Improvements in Supervisory Approach
This Commission has asked whether the Federal Reserve has made any changes to the way it supervises institutions under its jurisdiction in light of the financial crisis. Indeed, the Federal Reserve has identified a number of ways to improve its supervisory approach based on lessons learned during that time. We have already made substantial changes to our supervisory framework to improve both our consolidated supervision and our ability to identify potential risks to the financial system. So that we can better understand linkages among firms and markets that have the potential to undermine the stability of the financial system, we have adopted a more explicitly multidisciplinary approach, making use of the Federal Reserve's broad expertise in economics, financial markets, payment systems, and bank supervision.
We are also augmenting our traditional supervisory approach that focuses on firm-by-firm examinations with greater use of horizontal reviews that look across a group of firms to identify common sources of risks and best practices for managing those risks. To supplement information from examiners in the field, we are developing an enhanced quantitative surveillance program for large bank holding companies that will use data analysis and formal modeling to help identify vulnerabilities at both the firm level and for the financial sector as a whole. This analysis will be supported by the collection of more timely, detailed, and consistent data from regulated firms. Many of these changes draw on the successful experience of the Supervisory Capital Assessment Program, also known as the banking stress test, which the Federal Reserve led last year.
We are also working actively to implement the provisions of the Dodd-Frank Act, which addressed a number of gaps in the statutory framework for supervision.
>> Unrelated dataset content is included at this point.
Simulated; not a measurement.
{"formula": "Ca2Ag2Sn", "space_group": "P4/mbm", "property": "Bader charges", "method": {"name": "r²SCAN, with Bader's analysis of the density", "program": "our DFT code", "known_error": "In our tests on over 100 crystals, our DFT code's and VASP's mean charges of an element differed by 0.01 e in the median, and by about 0.3 e at most, in perchlorates, where our DFT code's match a calculation with all the electrons."}, "notes": ["A Bader charge is not an oxidation state: in a salt it's usually smaller, and in an alloy it also counts how the atoms share the space.", "Our own script averages the atoms' charges, and gives any maximum of the density on a bond between two like atoms of a non-metal or metalloid to those atoms.", "Electrons between the atoms, as in an electride, count as an atom's unless the density has a maximum there.", "The values leave out spin–orbit coupling."], "caution": "The crystal's structure or ground state is in some doubt; see the notes after the results.", "values": {"mean_charges_e": {"Ca": 1.38, "Ag": -0.95, "Sn": -0.86}, "mean_basin_volumes_Å3": {"Ca": 14.6, "Ag": 28.9, "Sn": 37.4}}, "structure": {"cell": {"a": 7.799, "c": 4.096}, "sites": [["Ca", "4g", 0.1791, 0.6791, 0], ["Ag", "4h", 0.377, 0.877, 0.5], ["Sn", "2b", 0, 0, 0.5]], "relaxed_in": "r²SCAN", "starting_structure": "a calculated one from the Alexandria database"}, "ground_state": {"method": "r²SCAN", "program": "our DFT code", "energy_above_hull_meV_per_atom": 82, "magnetic_order": "none"}, "notes_on_the_results": {"notes": ["The remaining notes are on the crystal's structure and ground state.", "Another structure of this formula, one from OQMD in space group C2/c, lies 75 meV per atom below the crystal."]}, "run_times": {"this_property": ["Our DFT code, r²SCAN single point with Bader charges (10 atoms, 350 k-points): 32 s on 4 vCPUs (Intel Xeon)."]}}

In particular, the Federal Reserve is working to develop enhanced capital, risk management, liquidity, and other requirements that would be applicable to large systemically important financial organizations. We are also working with the other banking and prudential supervisors to develop resolution plans, incentive compensation guidelines, and other tools to better address the risks posed by and to financial firms.
I appreciate the opportunity to describe these events, and the Federal Reserve's role in them, to this Commission and am happy to answer any questions.